Turnout ticked up considerably on Friday, which is an alternate headline for the one given to the Chron story.
Early voting to fill state Sen. Carol Alvarado’s former seat in the Texas House ended Friday with just 1,528 ballots recorded, setting up what could be one of Texas’ lowest-attended special elections of the last few decades.
Registered voters in House District 145 now have one more chance to weigh in on their next representative in the Legislature’s lower chamber: Election Day is Tuesday, with polls open from 7 a.m. to 7 p.m.
The early voting tally is about 2 percent of the registered voters in the district, which runs from the Heights through downtown, along Interstate 45, to parts of Pasadena and South Houston.
[…]
The lowest turnout in a Texas legislative special election since at least 1992 occurred in May 2016, when state Rep. Jarvis Johnson won the House seat vacated by Mayor Sylvester Turner, according to Texas Election Source publisher Jeff Blaylock. That election drew 1,841 voters.

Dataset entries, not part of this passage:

compound & space group & system & theory & result & measured \\
\hline
K₂CdZnP₂ & Pmma & temperature: 300 & Boltzmann equation in PET-MAD, on a structure that the potential relaxed and DFT didn't & mean LTC at room temperature (phonon Boltzmann equation, machine-learned force field) 3.54 W/(m·K); lattice thermal conductivity (LTC) along the highest-LTC direction, MLFF-based BTE, 300 K 4.84 W/(m·K); MLIP-BTE phonon thermal conductivity at room temperature, minimised over all directions 1.59 W/(m·K); κ_L anisotropy (max/min) at room temperature from the phonon BTE with an ML potential 3.04; directionally averaged lattice thermal conductivity κ_L of the isotopically pure crystal at room temperature from the phonon BTE with an ML potential 3.66 W/(m·K); avg. phonon linewidth/frequency (300 K, BTE, ML potential) 1.12 % & - \\
yttrium dititanate & P2₁ & - & DFT (r2SCAN) & largest e_33 over all crystal orientations 1.53 C m⁻²; piezoelectric charge coefficient d_33 along the direction of its maximum 5.5 pC/N; largest g_33 over all crystal orientations 20.2 mV m/N; largest shear piezoelectric strain constant 5.6 pC/N; d_h 4.9 pC/N; max. k_t² 2.8 % & - \\
α-beryllium sulfate & - & temperature: 300 & r2SCAN+rVV10 & κ_L,c(300 K) from DFT (r2SCAN) + phonon BTE 17.62 W/(m·K) & - \\
ZrMoC₂ & R3m & - & DFT (r2SCAN) & calculated density 7.51 g cm⁻³; decomposition energy (negative if stable) 120 meV per atom; E_coh per atom 7.11 eV/atom; total DOS at the Fermi energy 0.03 per eV per atom & - \\
CsRbZnSiTe₄ & C2/c & no spin & hybrid DFT (HSE06) & calculated direct gap E_g^dir 2.13 eV; calculated density 4.08 g cm⁻³ & - \\
La₆Ni₆P₁₇ & I4̄3m & - & DFT (r2SCAN) & K_0 106 GPa & - \\
Na₂IrTaO₆ & P2₁/c & - & DFT (r2SCAN) & calculated density 7.56 g cm⁻³; decomposition energy (negative if stable) 27 meV per atom; E_coh per atom 5.44 eV/atom; total DOS at the Fermi energy 0.21 per eV per atom & - \\
rutile-type beryllium fluoride & - & - & DFT (r2SCAN) & calculated density 3.46 g cm⁻³; E_coh per atom 5.09 eV/atom & BeF2 (amorphous): density 1.986 g/cm³ (298 K); BeF2 (phase not stated): cohesive energy 5.195 eV per atom (experimental atomization energy per formula unit) \\
BaPb2Si3O9 & C2/c & (11-1) surface & DFT (r2SCAN) & surface energy per unit area 0.45 J/m^2 & - \\
Zr₈N₅ & P4̄m2 & - & isotropic Eliashberg theory in r2SCAN & T_c (isotropic Migdal–Eliashberg) 0.4 K & - \\
BaMg₂Si₂O₇ & Pnma & - & hybrid DFT (HSE06) & calculated direct gap E_g^dir 6.22 eV & - \\
rutile germanium dioxide & P4₂/mnm & - & hybrid DFT (HSE06) & aa component of the lattice thermal conductivity tensor at room temperature (phonon Boltzmann equation, DFT-HSE06) 38.28 W/(m·K); HSE06-BTE κ_l ∥ b at room temperature 38.28 W/(m·K); HSE06 κ_ph(300 K) along the crystallographic c axis from the Peierls–Boltzmann equation 62.82 W/(m·K); κ-weighted median phonon MFP (HSE06, BTE, 300 K) 63.7 nm; average lattice thermal conductivity without isotope scattering at room temperature from the Boltzmann transport equation using HSE06 48.92 W/(m·K); fraction of the scattering of heat-carrying phonons arising from four-phonon (4ph) processes in an HSE06 Boltzmann transport calculation at room temperature 2.5 % & GeO2 (P42/mnm): thermal conductivity 52.9 W/(m K) (film, 1100 nm, along c, 300 K, time-domain thermoreflectance) \\
L10 MnGa & P4/mmm & (110) surface plane & DFT (r2SCAN) & vacuum work function 4.44 eV & - \\
Sr3Si4As & R-3m & - & r2SCAN+rVV10 & rigidity modulus 29 GPa; elastic modulus (E) 75 GPa & - \\
MgHf₂CoNi₂Sb₃ & Pnma & - & DFT (r2SCAN) & formation energy -0.41 eV/atom & - \\
Cu₃ZnPo₄ & I4̄2m & - & r2SCAN+rVV10 & spectral width of the transparent region above the lowest plasmon frequency 0.00 eV; spectral width of the hyperbolic region 0.00 eV; chroma C* 48; CIE L* 55; a* (CIE 1976 L*a*b*) 45; CIELAB b* 17 & - \\
TiSnGe₂Se₆ & R3 & - & r2SCAN+rVV10 & exfoliation energy per unit area 18.0 meV/Å² & - \\
Ca2TiNbO6 & R-3 & - & r2SCAN+rVV10 & transport spin polarization (negative if minority spins dominate) 0.00 %; root-mean-square band velocity at E_F 4.43 10⁵ m/s; ω_p,min over all directions 3.29 eV; ρλ 19.5 10⁻¹⁶ Ω m²; resistivity × electron MFP, best axis 18.4 10⁻¹⁶ Ω m²; ρλ along the worst axis 20.1 10⁻¹⁶ Ω m² & - \\
Li2CdCl4 & P4122 & temperature: 600, bands: hse06, carriers: electrons, doping: 19 & AMSET without the carriers' screening of phonons (r2SCAN's bands fitted to HSE06's, with spin-orbit coupling) & AMSET-calculated electron mobility μ_e at 600 K 6 cm²/(V s); AMSET electron mobility along the second-best axis at 600 K 6 cm²/(V s); polar optical phonon (POP) fraction of intrinsic electron scattering at 600 K 99 %; Fröhlich scattering rate for electrons in the pristine material at 600 K 519.2 per ps; AMSET carrier mobility at an n-type doping level of 10¹⁹ cm⁻³ and T = 600 K 5 cm²/(V s); σ (AMSET, n_e = 10¹⁹ cm⁻³, T = 600 K) 9 S/cm & - \\
Zn2Be3Si5N10 & Pc & - & hybrid DFT (HSE06) & magnetization M 0.00 μ_B/atom & - \\
Ca₂Mg(CO₃)₃ & P31c & - & DD-r2SCANH & E_g^dir − E_g (DD-r2SCANH) 0.50 eV & - \\
SmVO4 & P21/c & - & r2SCAN+U & calculated density 5.67 g cm⁻³; decomposition energy (negative if stable) 50 meV per atom & - \\
MgV2O3 & P-3m1 & - & r2SCAN+U & calculated density 4.92 g cm⁻³; decomposition energy (negative if stable) 5 meV per atom & - \\
SrCa₃Cl₈ & Pm3̄m & (111) surface plane & DFT (r2SCAN) & valence band maximum below the vacuum level 7.61 eV & - \\
Ca₄ZrN₃ & P2₁/m & - & DFT (r2SCAN) & K_0 60 GPa & - \\
In₃AsSe₆ & P1̄ & - & r2SCAN+rVV10 & magnetization M 0.00 μ_B/atom & - \\
TaNb₂O₆ & P4₂/mnm & - & DFT (r2SCAN) & magnetization M 0.00 μ_B/atom & - \\
Sc₂VMoC₄ & P6₃/mmc & - & linear response in r2SCAN & r2SCAN electron-phonon coupling strength 0.79 & - \\
W3Si2O12 & Pbcn & - & r2SCAN+U & volume per atom 14.9 Å^3/atom & - \\
TiTaN₂ & P6₃/mmc & - & DFT (PBEsol) & rigidity modulus 184 GPa; elastic modulus (E) 466 GPa & - \\
CaCrP2O7 & Cc & - & r2SCAN+U & calculated density 3.27 g cm⁻³; decomposition energy (negative if stable) 43 meV per atom & - \\
CdGeAs2 & I-42d & temperature: 300, grain: 50 & Boltzmann equation in PET-MAD, on a structure that the potential relaxed and DFT didn't & MLIP-BTE fraction of phonon thermal conductivity arising from intermode tunneling at room temperature 1.56 %; τ_4ph⁻¹/τ_tot⁻¹ for heat-carrying phonons at room temperature (machine-learned potential, Boltzmann equation) 12.2 %; thermal-conductivity-weighted median phonon mean free path at room temperature from the BTE with a machine-learning interatomic potential 255.6 nm; BTE-calculated a-axis lattice thermal conductivity κ_L at room temperature using a machine learning potential (MLP) 8.14 W/(m·K); κ_L along b at room temperature (BTE, MLIP) 8.14 W/(m·K); κ_ph ∥ c (300 K, BTE, ML potential) 8.34 W/(m·K) & thermal conductivity 4.18 W/(m K) (single crystal, in the basal plane), thermal conductivity 4.8 W/(m K) \\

See here for my previous update on HD145, as well as my explanation for why voting has been so slow. The comparison to the 2016 special election for HD139 isn’t really a good one, because that election was completely without consequence. It was for the last few months of now-Mayor Sylvester Turner’s unexpired term, during which the Lege was not in session and was not about to do anything. The real election in HD139 was the Democratic primary, which had already been won by Rep. Johnson. All the special did was give him a leg up in seniority over his fellow members of the legislative class of 2016. There was no campaign for this, and he had one token opponent.
A better comparison would be to the March 31, 2015 special election in HD124. Like this one, that was to fill a legislative vacancy following a special election to fill a vacancy in the State Senate. Those voters had an even better claim to fatigue, as the SD26 special election had gone to a runoff, so this was their third post-November campaign. A mere 1,961 people voted in that election, which was 2.25% turnout of the 88,006 registered voters.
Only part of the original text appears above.